Even if it’s never fun to see a man publicly terminated (except maybe to some of the ACC faithful), it’s hard to find any dispute in the Wilson firing. The more curious aspect of the coaching moves came in Burke’s immediate hiring of another old friend, former Ducks coach Randy Carlyle.
It’s easy to see things from Burke’s viewpoint. These Leafs are just five points (albeit with three other teams ahead of them) out of a playoff spot and still have time (18 games) to right the ship. In Carlyle, they have a Stanley Cup winner and a coach more inclined to motivate than Wilson ever was.
But look beyond the current playoff race and questions regarding the hiring process mount. What happens if Toronto doesn’t make the playoffs? The blame shouldn’t (and probably won’t) lie with Carlyle, who will have barely had a chance to get to know his players, let alone implement his philosophies and coaching methods. However, he will go into the off-season without any ability to sell a culture change, or offering any optimism that – maybe, just maybe – things will be different with him behind the bench. Here’s a guy that was signed immediately to a three-year contract (the terms haven’t been disclosed, but his annual take is likely in the neighbourhood of the $1.7 million he earned in Anaheim) by a team that will already be paying a head coach’s salary to Wilson next season.
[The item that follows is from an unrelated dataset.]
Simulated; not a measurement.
{"formula": "Y2V2O7", "space_group": "Fd-3m", "property": "magnetic ground state among collinear orders", "method": {"name": "r²SCAN+U (U = 1 eV on V)", "program": "dft", "known_error": "On oxides and halides with a U in our tests, it told rightly whether a magnet has a net moment or is an antiferromagnet in 158 of 184, missed measured ordered moments by 0.3 μB on average, and gave an order to 10 of 11 that really have none."}, "notes": ["The moments are spins alone, and a site's is that within a sphere whose radius is about 0.4 of its atom's shortest bond.", "A U can give moments to a compound with one d electron that really has none, as it does the metal SrVO₃, and VO₂, whose ions really pair."], "caution": "Some of these results are doubtful; see the notes after them.", "structure": {"origin_choice": 2, "cell": {"a": 10.002}, "sites": [["Y", "16c", 0, 0, 0], ["V", "16d", 0.5, 0.5, 0.5], ["O", "8a", 0.125, 0.125, 0.125], ["O", "48f", 0.4201, 0.125, 0.125]], "relaxed_in": "r²SCAN+U (U = 1 eV on V)", "starting_structure": "a calculated one from the Materials Project"}, "values": {"magnetic_order": "ferromagnetic", "kind_of_order_is_decided_in_this_method": true, "net_moment_μB_per_formula_unit": 2.0, "magnetisation_T": 0.19, "site_moments_μB": {"V": 0.85}, "list_of_orders": [{"order": "parallel spins", "energy_meV_per_magnetic_atom": 0}, {"order": "spins opposed in 1/4 of the V–V pairs at 3.54 Å and half at 6.12 Å", "energy_meV_per_magnetic_atom": 5.7}, {"order": "spins opposed in 1/3 of the V–V pairs at 3.54 Å and 2/3 at 6.12 Å", "energy_meV_per_magnetic_atom": 7.7}, {"order": "spins opposed in 2/3 of the V–V pairs at 3.54 Å and 2/3 at 6.12 Å", "energy_meV_per_magnetic_atom": 14.0}]}, "measured": ["The measured magnetic order is ferromagnetic, at 1.8 K, by magnetometry, on a film (Anderson et al., arXiv:2603.05717, 2026).", "A real order can be non-collinear, or repeat over a longer distance than any of the few arrangements that are calculated."], "ground_state": {"method": "r²SCAN+U", "program": "dft", "energy_above_hull_meV_per_atom": 40}, "notes_on_the_results": {"notes": ["By their coarse meshes of k-points, the list's energies can be several meV off.", "In r²SCAN the crystal comes out antiferromagnetic instead.", "Learned potentials relaxed some other structures of this formula and put them higher, and DFT didn't calculate them, so one may still be lower.", "This is the lowest state found from six collinear starts. The list's distances and energies, per V, are from rougher runs with fewer k-points, on the structure relaxed from parallel spins. With the full k-points, and relaxed only where that promised a gain, the best other state lies 5.8 meV per V higher. The list leaves out further states, from +14.6 up.", "The electrons with a U may settle in several states, and this is the lowest that a search found in this cell."]}}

The change hasn’t exactly produced unbridled optimism in the locker room, either. Reports suggested that Joffrey Lupul was “distraught” to learn that the coach who had under-utilized him was coming on board.
I don’t know if the Carlyle hiring will pay off or not. My concern comes less with the choice made than with the process involved. Here, you have a team that has shown it can win as a collective unit, so the coaching change was needed moreso as a breath of fresh air than anything else.
If, say, assistant coach Scott Gordon, a former Islanders head coach, were to have stepped in as an interim, I feel that the short-term goal of giving the club a wake-up call could be achieved. From a long-term standpoint, it would have reaped many potential benefits. Leafs’ brass would have had other candidates that could have come to light and even had a chance to see how Dallas Eakins, a popular in-house candidate prior to Carlyle’s hiring, comports himself during the Marlies’ playoff run.
Here’s the reality: Carlyle has arrived as the head man for the foreseeable future, regardless of what myself, Lupul or any staunch Eakins’ supporters think. If he can rally the Leafs into the postseason mix, Burke’s hiring will look like a masterstroke. If he can’t, any goodwill that Burke and the franchise have built up in the last year or two is out the window.